After reading site after site on how to craft the best query letter – all of which said that chances of getting a response are hardly even 10 out of 100 – I decided to just go ahead. This week’s goal is to send out a query letter to at least a dozen companies. I wrote the letter last week. I’m happy with it. It’s no different than most of the “correct” examples I found. Since queries and e-queries are such a gamble anyway, what real reason do I have not to?

Monday, August 11, 2008

The Writing Week part 32


It’s amazing how much a group can push an individual to be the best possible. As Onyx mentioned in his latest, good cause for a drink post, we had another meeting last week. He went in thinking things in his script were in order. As did I. As, maybe, did DOA. We all got more than we had expected in the notes department. Due to that, I left the meeting very impressed by the League. While our scripts are all far and above what they would have been after two drafts just a few years ago, we’re still forcing one another onward, not allowing each other to settle for “OK” when our material has the potential to be great.

There we were, expecting probably a much higher ratio of pats on the back and golden stars to wagging fingers of shame (I actually did wag my finger in shame at DOA for something).

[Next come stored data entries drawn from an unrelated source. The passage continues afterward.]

Computed properties of BeCdGe2As4 (I-4)

BeCdGe2As4 was derived from CdGeAs2 (I-42d) by replacing 50% of the Cd by Be in an ordered pattern.

r2SCAN: meta-GGA DFT (VASP), gave the structure
HSE06: hybrid DFT (VASP), relaxed for itself
PBEsol: plane-wave DFT (GPAW), relaxed for itself

Computing times, on virtual CPUs of a shared Intel Xeon server
Method | k-points | One run
r2SCAN (VASP) | 6×6×6 | not given
r2SCAN (GPAW) | 6×6×6 | 5.9 min on 2 CPUs
PBEsol (GPAW) | 6×6×6 | 2.3 min on 2 CPUs
mBJ (VASP) | 6×6×6 | not given
LMBJ (VASP) | 6×6×6 | not given
HSE06 (VASP) | 3×3×3 | not given
One run is the wall time to compute the 8-atom cell from scratch, at fixed geometry with those k-points, plus any analysis of its bands, orbitals and charges, which differs between methods. Semilocal runs correct the energies, forces and stresses of HSE06 (VASP) for a coarse k-mesh, and a single run's time leaves them out.

The HSE06 k-mesh is coarse, which can put its gap about 0.1 eV off.

Property | Method and value
Band gap (eV) | r2SCAN gives 0.63, HSE06 gives 1.05, PBEsol gives 0.31
Formation energy (eV/atom) | r2SCAN gives −0.163, HSE06 gives −0.173, PBEsol gives −0.077
Volume per atom (Å³) | r2SCAN gives 22.48, HSE06 gives 22.38, PBEsol gives 22.25
Bulk modulus (GPa) | r2SCAN gives 69, PBEsol gives 68

In r2SCAN the gap is indirect; the valence edge is mainly As p; the conduction edge is mainly As p and Ge s.

At 0 K, PBEsol finds no imaginary vibration at the zone centre. Its r2SCAN energy of mixing from CdGeAs2 and BeGeAs2 in the I-42d structure is +39 meV/atom.

The crystal is tetragonal (I-4). Its primitive cell in JSON:
{"lattice_angstrom": [[-2.832, 2.832, 5.6051], [2.832, -2.832, 5.6051], [2.832, 2.832, -5.6051]], "species": ["Ge", "Ge", "As", "As", "As", "As", "Be", "Cd"], "fractional": [[0.25, 0.75, 0.5], [0.5, 0.5, 0.0], [0.6153, 0.5904, 0.4755], [0.4096, 0.8851, 0.0249], [0.1149, 0.1398, 0.5245], [0.8602, 0.3847, 0.9751], [0.75, 0.25, 0.5], [0.0, 0.0, 0.0]]}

However, we all were told that: this doesn’t work, why would you do this, this character’s actions don’t make sense, and this needs to be answered. Perhaps I’m being a bit stubborn, but I actually don’t plan on changing too much at this point. Backer and Blades on the Brain raised some important issues – Blades had a few critical things that need clarity. For the most part, though, the points brought up about my script require little more than a tweak here or there. Onyx had a good idea for replacement of a scene, which I’ll do, and there are a few lines that will clarify other important beats greatly. As a whole, though, the script is much farther along than it had been, and I think it’s ready to be shown the light of day.

I’m actually pretty excited. Zombie and I are gearing up to do a big round of query letter (and email) sending. He’s done one burst in the past, but I am new to it. The plan, I believe, is to test the waters with about a dozen (or more) emails to companies that accept queries that way, see what drops, and then do the snail mail round. Frankly, I’m arguing for this because it’s cheaper (i.e. free), and probably no less effective – though it is easier to bury an email, I would think. Though we’re going to query as many people as possible (within reason), I’ll be focusing primarily on people who have done a lot within the action genre, since that’s what I have at the moment. We’ve set a deadline of sending out by September 1st, more so because we’re just so busy and this will help ensure that we do it soon than for any other reason. We’ll let you know how it goes, for sure.